2 Dalton Rd. #2. Ground-floor condominium (1920), Sold for: $465,000. Listed at $549,000. Living area: 1,290 sq.-ft. 6 rooms, 2 bedrooms, 1 baths. On the market: 132 days.

93 Walnut St. Framed bungalow (1920), Sold for: $695,750. Listed at $699,900. Living area: 1,757 sq.-ft. 7 rooms, 3 bedrooms, 2 baths. On the market: 75 days.

65 Oak Ave. Two-family (1913), Sold for: $895,000. Listed at $1,075,000. Living area: 2,976 sq.-ft. 12 rooms, 4 bedrooms, 2  baths. On the market: 133 days.

124 Sycamore St. #1. Ground-floor condominium (1900), Sold for: $410,000. Listed at $385,000. Living area: 996 sq.-ft. 5 rooms, 1 bedrooms, 1 baths. On the market: 70 days.

When I think bungalow, I remember the northern neighborhoods of Atlanta where this wonderfully regional example of  residential architecture inhabits. These low-hanging homes, with their porches and woodsy appearance, just screams of someone reading “Gone with the Wind” barefoot on a swinging couch with a glass of Bourbon sitting on the floor as twilight nears.

The house at 93 Walnut St. near PQ park isn’t so romantic. In fact, it appears a developer needed squeeze something less than a Colonial onto a small lot. In 1920, you could still order a bungalow – and East Asian phrase for “a house in the Bengal style” – from the Sears catalogue as they were still a quite popular example of the Arts and Crafts-style. So in it went.

What’s missing here is the prominent, deep front porch typical of the style (A great example of a first-class bungalow in Belmont is located at 72 Cushing Ave. c. 1905, completely renovated in 2007) because the house sits practically on the edge of the sidewalk. Where could you put it? Good-bye, Scarlett.

What it does have is a wonderful recess dormer pointing to a loft space on the second floor.

And it is the interior that reveals the strengths and attraction of this homes. The interesting architectural features go on and on: the pair of columns leading into the “parlor” to delineate common from family space, wooden floors, period molding, a great fire place with a hardwood mantelpiece, built-in hutch and storage and the smart use of space on the second floor.  There are some modern turns – the kitchen now has granite tops (shutter!) and the second bathroom has one of those “shower stalls,” so you can be reminded your at the gym.

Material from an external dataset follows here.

First-principles data

Task: estimate the r²SCAN result for AlN (space group F-43m) (-1.6% biaxial strain in the (001) plane).
Answer: mean atomic volume 10 Å3/atom
In experiments on unstrained AlN (P63mc), the volume is 10.43 Å³/atom (diffraction).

OK, it’s not what goes for an “average” sized house in town, but it’s quite cosy if you are starting a family and want a first house. All-in-all, a wonderful house.

• • •

If the residential two-family at 65 Oak Ave. just off Trapelo Avenue was being sold on “The Price Is Right,” host Drew Carey wouldn’t have to worry about disqualifying either of the contestants for bidding too much for the property as it appears only two people in the world, the seller and their salesperson, believe the house is valued at more than a million dollars.

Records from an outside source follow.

BaYB12 (Fm-3m) / r2SCAN / 5d-projected local density of states at the Fermi level per eV per barium atom 0.097 / 4d-projected local density of states at the Fermi level per eV per yttrium atom 0.38 / 2p-projected local density of states at the Fermi level per eV per boron atom 0.038
cubic Al1 Fe1 Ru1 Si1 (F$\bar{4}$3m) / r2SCAN / 3d-projected local density of states at the Fermi level per eV per iron atom 1.43 / 4d-projected local density of states at the Fermi level per eV per ruthenium atom 0.61 / 3p-projected local density of states at the Fermi level per eV per aluminum atom 0.10 / 3p-projected local density of states at the Fermi level per eV per silicon atom 0.089
CaYSi3 (Cmcm) / r2SCAN / 3d-projected local density of states at the Fermi level per eV per calcium atom 0.58 / 4d-projected local density of states at the Fermi level per eV per yttrium atom 0.61 / 3p-projected local density of states at the Fermi level per eV per silicon atom 0.33
tetragonal Al1 Sb4 Sr4 (P4$_2$/nmc) / r2SCAN+rVV10 / 4d-projected local density of states at the Fermi level per eV per strontium atom 0.19 / 3p-projected local density of states at the Fermi level per eV per aluminum atom 0.010 / 5s-projected local density of states at the Fermi level per eV per antimony atom 0.005 / 5p-projected local density of states at the Fermi level per eV per antimony atom 0.96
tetragonal Ag1 Pd12 Zr3 (P4/mmm) / r2SCAN / 4d-projected local density of states at the Fermi level per eV per zirconium atom 0.27 / 4d-projected local density of states at the Fermi level per eV per palladium atom 0.18 / 4d-projected local density of states at the Fermi level per eV per silver atom 0.11
hexagonal Ca1 In3 (P6$_3$/mmc) / r2SCAN / 3d-projected local density of states at the Fermi level per eV per calcium atom 0.32 / 5s-projected local density of states at the Fermi level per eV per indium atom 0.077 / 5p-projected local density of states at the Fermi level per eV per indium atom 0.30
tetragonal B2 Co5 Fe2 Si1 (P4/mbm) / r2SCAN / 3d-projected local density of states at the Fermi level per eV per iron atom 0.21 / 3d-projected local density of states at the Fermi level per eV per cobalt atom 0.29 / 3p-projected local density of states at the Fermi level per eV per silicon atom 0.14 / 2p-projected local density of states at the Fermi level per eV per boron atom 0.17
Ni5PdZn6 (Cmmm) / r2SCAN / 3d-projected local density of states at the Fermi level per eV per nickel atom 0.30 / 4d-projected local density of states at the Fermi level per eV per palladium atom 0.10 / 3d-projected local density of states at the Fermi level per eV per zinc atom 0.009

Not saying the house isn’t nice; it’s a great late-period Victorian (so it has high ceilings) with a new paint job, new windows and roof along with surviving architectural details such as built-in cabinets and old-fashioned molding. But a million dollars for it?

So when the seller listed the price of the house in the seven figures, they neglected hearing the marketplace yelling “TIMBER!” Here is the grizzly fall of the Oak:

Original List Price:

Sept. 4: $1,075,000

Sept.10: $995,000

Oct. 1: $975,000

Oct. 14: $955,000

Nov. 14: $925,000

Jan. 15: $895,000

A $200,000 plunge from list to actual sales price in just over four months. Ouch.